ZTE was once a leading provider of telecommunications and network solutions, as it has worked with the top carriers and mobile software developers to produce fantastic devices. However, the company’s success has dwindled and now executives are searching for answers as to how to turn things around.
A report in the online publication China Daily examines the Chinese company’s struggles, such as a loss of profits last year.
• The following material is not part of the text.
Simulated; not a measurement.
{"formula": "Sc3RhInAl2Ge2", "space_group": "Amm2", "property": "orbital make-up of the electronic states", "method": {"name": "r²SCAN, with Löwdin's projections of the states", "program": "our DFT code", "known_error": "In our tests on 61 crystals, our DFT code and VASP agreed within 0.05 eV on a centre and 1 point on a share nine times in ten, but another choice of orbitals often changes a share by 10 to 60% of itself, and typically moves a centre by 0.1 eV, or by 0.3 for an early metal's d and 0.7 for a metal's p."}, "notes": ["Our DFT code projects the states on free atoms' orbitals, made orthogonal by Löwdin's method, and our own script averages over energy, so counts and shares are approximate.", "A shell's centre is the mean energy of the middle 80% of its filled states, over all its element's atoms, and its marks are the means around their 10% and 90% points. Its count includes its share of the bonds, so a formally empty shell has one too.", "Energies are from the Fermi level, and states are counted down to −12 eV, or −17 for Sc 3d, In 5s, In 5p, Al 3p, Ge 4s and Ge 4p. A shell may have gaps between its marks, so its centre is a mean and needn't be a level. Weight in a distant band can pull a mark far out, and the centre too.", "Densities of states are of both spins, and are converged to about 5%, except beside narrow peaks and in dips. Those at the Fermi level are averaged over about 0.1 eV, so beside a steep edge they take in its tail.", "The rest of the states lies in shells that aren't named, such as most elements' outer s, or in no orbital, as between the atoms. Most metals' empty p shells aren't projected on, so their neighbours' counts and shares take in part of that weight.", "The d shell of Sc is wide enough to take in part of the neighbours' states, so its weight in the filled states and at the Fermi level can be too high.", "These states are calculated without spin–orbit coupling, which would split In 5p."], "structure": {"cell": {"a": 4.085, "b": 11.626, "c": 6.858}, "sites": [["Sc", "2a", 0, 0, 0], ["Sc", "4d", 0, 0.2079, 0.3822], ["Rh", "2a", 0, 0, 0.6126], ["In", "2b", 0.5, 0, 0.347], ["Al", "4e", 0.5, 0.1178, 0.7148], ["Ge", "4e", 0.5, 0.1731, 0.0835]], "relaxed_in": "r²SCAN", "starting_structure": "a calculated one from the Open Quantum Materials Database"}, "values": {"filled_shells": {"Sc 3d": {"electrons_per_atom": 1.9, "centre_eV": -2.31, "lower_mark_eV": -6.2, "upper_mark_eV": -0.4}, "Rh 4d": {"electrons_per_atom": 8.4, "centre_eV": -3.19, "lower_mark_eV": -4.7, "upper_mark_eV": -2.0}, "In 5s": {"electrons_per_atom": 1.0, "centre_eV": -6.96, "lower_mark_eV": -10.4, "upper_mark_eV": -2.7}, "In 5p": {"electrons_per_atom": 2.3, "centre_eV": -3.85, "lower_mark_eV": -9.0, "upper_mark_eV": -1.0}, "Al 3p": {"electrons_per_atom": 2.2, "centre_eV": -3.99, "lower_mark_eV": -9.0, "upper_mark_eV": -1.1}, "Ge 4s": {"electrons_per_atom": 1.3, "centre_eV": -9.47, "lower_mark_eV": -10.9, "upper_mark_eV": -4.8}, "Ge 4p": {"electrons_per_atom": 3.2, "centre_eV": -3.45, "lower_mark_eV": -6.5, "upper_mark_eV": -1.6}}, "states_at_the_fermi_level_per_eV_per_atom": 0.33, "mean_states_per_eV_per_atom_in_ranges_from_the_fermi_level": {"−1.5 to 0 eV": 0.35, "−0.3 to 0 eV": 0.27, "0 to 0.3 eV": 0.43, "0 to 1.5 eV": 0.64}, "shares_at_the_fermi_level_percent": {"Sc 3d": 62, "Al 3p": 10, "Rh 4d": 9, "In 5p": 7, "Ge 4p": 5, "Ge 4s": 1, "the rest": 6}, "states_at_the_fermi_level_per_eV_per_atom_of_its_element": {"Sc 3d": 0.6, "Rh 4d": 0.26, "In 5s": 0.012, "In 5p": 0.19, "Al 3p": 0.15, "Ge 4s": 0.014, "Ge 4p": 0.075}}, "ground_state": {"method": "r²SCAN", "program": "our DFT code", "energy_above_hull_meV_per_atom": 24, "magnetic_order": "none"}, "notes_on_the_results": {"notes": ["Within 1.5 eV of the Fermi level the density of states, per eV and atom and averaged over about 0.1 eV, is highest (0.89) at +0.95 eV. Within 1.5 eV of the Fermi level it is lowest (0.18) at −0.60 eV."]}, "run_times": {"this_property": ["Our DFT code, r²SCAN single point with density of states (9 atoms, 324 k-points, 1,936-point k-mesh for the density of states): 39 s on 16 vCPUs (AMD EPYC)."]}}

According to the article, this may be due to the fact that ZTE has completely separated ownership from operation, meaning that none of the company’s employees – who man the daily operations – are shareholders.
The article suggests that this structure can only yield two possible results: either the company operators don’t have the incentive to work hard for the shareholders or the shareholders will lose control of the company because they are not immersed in the day-to-day grind, thus leaving managers with no ownership to make decisions.
“The former result can be seen in some state-owned companies where the efficiency is low and corruption is rampant,” the article says. “While the latter one can be found in some multinational corporations, to avoid the management hurting the interests of owners, the shareholders usually offer the executives big salaries and a benefits package that includes a golden parachute.”
Owners likely prefer the latter as it gives them an opportunity to manipulate operational control, but all of this can be avoided if companies simply invest in new software solutions that build efficiency and promote communication and transparency. Using FileMaker to build a custom database software solution can collect data and display it in a way that ownership has a clear view of what is happening, what’s working and what isn’t.
Such a solution could have helped ZTE improve its economic viability. Its ownership structure isn’t necessarily wrong, as long as proper actions are taken.